I’m hugely proud of all of the work in the Festival, including extraordinary local artists and companies such as Aakash Odedra Company, Metro-Boulot-Dodo, Rachael Young, John Berkavitch, Impulse Collective, Off The Fence, The Gramophones and Maison Foo. The ambition, quality and variety is utterly incredible, and I truly feel the Festival captures an idea of what the future of theatre will be, which feels entirely apt in one of the country’s youngest and most diverse cities

The festival marks the culmination of my first two years at Curve, creating a range of formal mechanisms for engaging with the region’s rich and varied talent, ranging from the establishment of our Associate Artist programme; and the appointment of our first Playwright In Residence; through to our Affiliate Community Groups Programme, which sees Curve host its own in-house breakdancing academy and gospel choir. These new areas of work enabled over 12,000 creative people to engage with Curve in 2013; and have helped bring an additional £500,000 of investment in the arts into the region.
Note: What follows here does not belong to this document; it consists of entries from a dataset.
Estimates from a network trained on simulations (not calculations):

Q: What does ML-r²SCAN+rVV10 with HSE06 band edges give for Pt(001) on LaGaO3(100) (orthorhombic perovskite structure)?
A: The electron barrier height is 2.70 eV.

Task: estimate the ML-r²SCAN+rVV10 with HSE06 band edges result for Ru(0001) on CaWO4(001) (scheelite structure).
Answer: electron barrier height 1.46 eV

Task: estimate the ML-r²SCAN+rVV10 with HSE06 band edges result for Bi(0001) on a ZnF2(100) substrate.
Answer: electron barrier height 0.47 eV

Task: estimate the ML-r²SCAN+rVV10 with HSE06 band edges result for Hf(0001) on a LiYF4(101) substrate.
Answer: electron barrier height 3.17 eV

Task: estimate the ML-r²SCAN+rVV10 with HSE06 band edges result for Nb(110) on CeO2(111) (fluorite structure).
Answer: electron barrier height 0.67 eV

Task: estimate the ML-r²SCAN+rVV10 with HSE06 band edges result for Sc(0001) on a polar orthorhombic hafnia-structured ZrO2(100) substrate.
Answer: electron barrier height 0.94 eV

Task: estimate the ML-r²SCAN+rVV10 with HSE06 band edges result for Ni(111) on a Ta2O5(111) substrate.
Answer: electron barrier height 1.19 eV

Q: What does ML-r²SCAN+rVV10 with HSE06 band edges give for Ni(001) on an AlF3(11−20) substrate?
A: The electron barrier height is 2.18 eV.

Q: What does ML-r²SCAN+rVV10 with HSE06 band edges give for CuAu(101) on an YVO4(110) substrate?
A: The electron barrier height is 0.45 eV.

Task: estimate the ML-r²SCAN+rVV10 with HSE06 band edges result for Ni(111) on a La2SiO5(100) substrate.
Answer: electron barrier height 2.82 eV

Task: estimate the ML-r²SCAN+rVV10 with HSE06 band edges result for Ni(111) on a PbWO4(001) substrate.
Answer: electron barrier height 1.59 eV

Task: estimate the ML-r²SCAN+rVV10 with HSE06 band edges result for Cu(111) on an InTaO4(−111) substrate.
Answer: electron barrier height 2.09 eV

Q: What does ML-r²SCAN+rVV10 with HSE06 band edges give for NiAl(110) on Sc2Si2O7(110) (thortveitite structure)?
A: The electron barrier height is 1.79 eV.

Q: What does ML-r²SCAN+rVV10 with HSE06 band edges give for Co(0001) on a SrF2(111) substrate?
A: The electron barrier height is 3.45 eV.

Task: estimate the ML-r²SCAN+rVV10 with HSE06 band edges result for Pt3Sn(111) on CaF2(110) (fluorite structure).
Answer: electron barrier height 4.92 eV

Q: What does ML-r²SCAN+rVV10 with HSE06 band edges give for Al(111) on a PbWO4(101) substrate?
A: The electron barrier height is 1.34 eV.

And on to the future!

 

State Of The Arts 2012

I’m just back from Manchester, where I had the absolute honour to appear in the launch film for State Of The Arts, Arts Council England’s major international conference on the role of the artist in a changing society. Quite someting for Valentine’s Day. On which note Dame Liz Forgan, Chair of the Arts Council, introduced Ed Vaizey as ‘our national Valentine’, which prompted quite a response.

Chaired by Kirsty Wark at The Lowry, Salford Quays, the conference featured contributions by David Edgar, Ruth Mackenzie, Baba Israel and Arlene Phillips amongst many others. Events around the conference included a lecture by the colossus that is Robert Wilson.

In the launch film ‘What Matters?’, directed and directed by Straybird (aka Becky Edmunds and Lucy Cash), nine artists were invited to reflect on the role of their art in the world. I was profiled alongside Jeanette Winterson, Hofesh Shechter, Anthony Missen and Kevin Turner of Company Chameleon, Zarina Bhimji, Vasily Petrenko (Conductor of the Royal Liverpool Philharmonic Orchestra), Mark Murphy and Sarah Wigglesworth.